A team of intelligence studies students from Mercyhurst College will soon commence research to assess the threat of ethnic-based violence against the Baha’i population in Iran, a project undertaken at the behest of the Sentinel Project for Genocide Prevention.

Earlier this month, Mercyhurst became the first international university chapter followed by the University of California, Berkeley, of the Sentinel Project, a nonprofit organization based in Canada with members in several countries worldwide. The Sentinel Project, formed in 2008, aims to prevent genocide through effective early warning initiatives.

The Mercyhurst team, headed by intelligence studies adjunct faculty Diane Chido, will research, complete a report and update the Sentinel Project’s current Threatwiki, which has identified the Baha’i population in Iran as a likely future target of ethnic-based violence.

Baha’is are members of a global religion that represents a population of 300,000 in the predominantly Muslim country of Iran, according to a Sentinel Project report. The Baha’is have a long history of persecution at the hands of Muslim extremists and successive regimes. Popular violence – with either the tacit approval or active encouragement of state authorities – has risen and cases of arson and vandalism against Baha’is have increased dramatically in recent years, the report notes.

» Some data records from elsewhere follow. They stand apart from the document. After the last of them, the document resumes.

FrSbS3 in Fddd
functional: ML-HSE
predicted band-gap energy: 2.67 eV

Sc₄Ta₈Mn₃S₂₄ in P6₃/mmc, no. 194
functional: ML-HSE
predicted band-gap energy: 0.00 eV

FrTlF₂ in C2/m, no. 12
functional: ML-HSE
predicted band-gap energy: 4.48 eV

Sb2P2S6 in P21/c
functional: ML-HSE06 with spin-orbit coupling
predicted band-gap energy: 2.51 eV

The project update to be conducted by Mercyhurst will continue through spring term 2012. The Mercyhurst report will be posted on the Sentinel Project’s website, delivered to policymakers and NGOs to convince them of the possibility that intervention may be needed before the situation becomes more violent.

“If all goes well, this will be an ongoing effort to assist the Sentinel Project with its warning efforts, not only producing individual reports, but advising the organization on incorporating intelligence analysis techniques into their research methods,” Chido said. “This will also be an ongoing internship opportunity for intelligence students to earn internship credit while putting their skills to work for a very worthy cause.”